Playing in his 74th major, the now 37-year-old Spaniard beat Englishman Justin Rose on the first hole of sudden death playoff at the famed Augusta National Golf Club course in Augusta, Georgia, and finally shook off the dubious tag as a world class golfer who can’t win in the sports’ four elite tournaments.
But while the sports media gushed over the unexpected but well-deserved achievement and its impact and significance, little was mentioned on how Garcia pulled it off on the final day and became the third Spaniard to wear the champion’s Green Jacket after Severiano Ballesteros and Jose Maria Olazabal.
Garcia’s idols both won twice—Ballesteros in 1980 and 1983 and Ozalabal in 1994 and 1999.
Here’s a final and brief account on how Garcia played the round of his life:
With early rounds of 71-69-70, Garcia was tied for the 54-hole lead at 6-under 210 with Rose, the 2013 US Open winner and reigning Olympic champion, who shot the third round’s low score of 5-under 67 after a 71 and 72.
Starting hot, Garcia birdied the first and third holes then went on top by three strokes as Rose bogeyed No 5.
But Rose, a head taller than the 5-foot-10 Garcia, birdied 6, 7 and 8 to send both players tied for the lead anew going to the final nine holes at 8-under.

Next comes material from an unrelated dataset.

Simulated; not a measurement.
{"material": "monolayer ZrSe₂ on ZrC(100)", "family": "contacts to monolayer semiconductors", "design": {"channel": "ZrSe2", "contact": "ZrC", "face": null}, "system": "monolayer ZrSe₂ on ZrC(100)", "channel": "ZrSe₂", "contact": "ZrC", "contact_structure": "rock salt", "contact_face": "(100)", "method": "One unstrained sheet on a slab of the contact, relaxed in r²SCAN+rVV10 by our DFT code, with 0.1 eV of Gaussian smearing, from a structure that the learned potential PET-MAD had chosen and relaxed. The free sheet's HSE06 band edges, with spin–orbit shifts from r²SCAN in VASP, are placed by the electrostatic potential at the sheet's innermost atoms. The values are the cells' weighted mean.", "check_against_measurements": {"summary": "Against published spectra of 18 monolayers on clean conductors (such as those of Bruix et al.), hole barriers were 0.20 eV off (root mean square, and 0.64 at worst), and the change from one channel to another 0.13 eV off, while three monolayer transistors' electron barriers (Xing et al. and Liu et al.) were 0.16 to 0.63 eV under the calculated ones. The change from one contact to another is much less sure: in those spectra it was 0.23 eV off, no better than predicting no change (0.20), and in devices, mostly of thicker flakes that were calculated as one sheet, it was 0.34 eV off against 0.42, a gain that rests on one laboratory's series, with only 5 of 14 large calculated changes measured at half their size or more. One more measured contact gave no result, as its relaxation didn't settle. A later comparison, with one spectrum each of MoSSe, WSSe, PtTe₂, phosphorene, arsenene and PbI₂ (such as that of Sakano et al.), was worse: their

It was a two-horse race from there.
In a sudden change of form, Garcia drove into the trees on the 10th and 11th holes for bogeys to trail Rose by two and looked ready to drop at least another stroke when he found himself in an unplayable lie in a lateral hazard with another wayward tee shot on the par-5 13th hole.
But after a penalty drop, Garcia survived the impending disaster with a deft approach and a gutsy putt to save par.
Garcia birdied No. 14 to move within one off Rose then came up with three superb strokes for an eagle three on No. 15 to forge another deadlock for first with Rose, who birdied the hole after five straight pars from No. 10.
Both had short birdie putts on the par-16th, but it was Rose who scored to regain the lead only to return the stroke on the 17th which he bogeyed from the trap after missing the fairway.
Garcia seemed to have it all wrapped up with a five-footer for birdie on the 18th after Rose had missed from seven feet, but he blew his putt to set the stage for the second sudden death playoff since Adam Scott beat Angel Cabrera of Argentina to become the first Australian to rule the event in 2013.
It was all Garcia in the first playoff hole on the 18th, however. Rose drove into the trees again and had to play out. Garcia was on in two some 12 feet away with Rose a little bit farther back after his third shot.
After Rose two-putted for bogey, Garcia capped his epic triumph by sending his putt curling into the hole for birdie.
The US Open, golf’s second major, will be played in June followed by the British Open in July and the US PGA in August.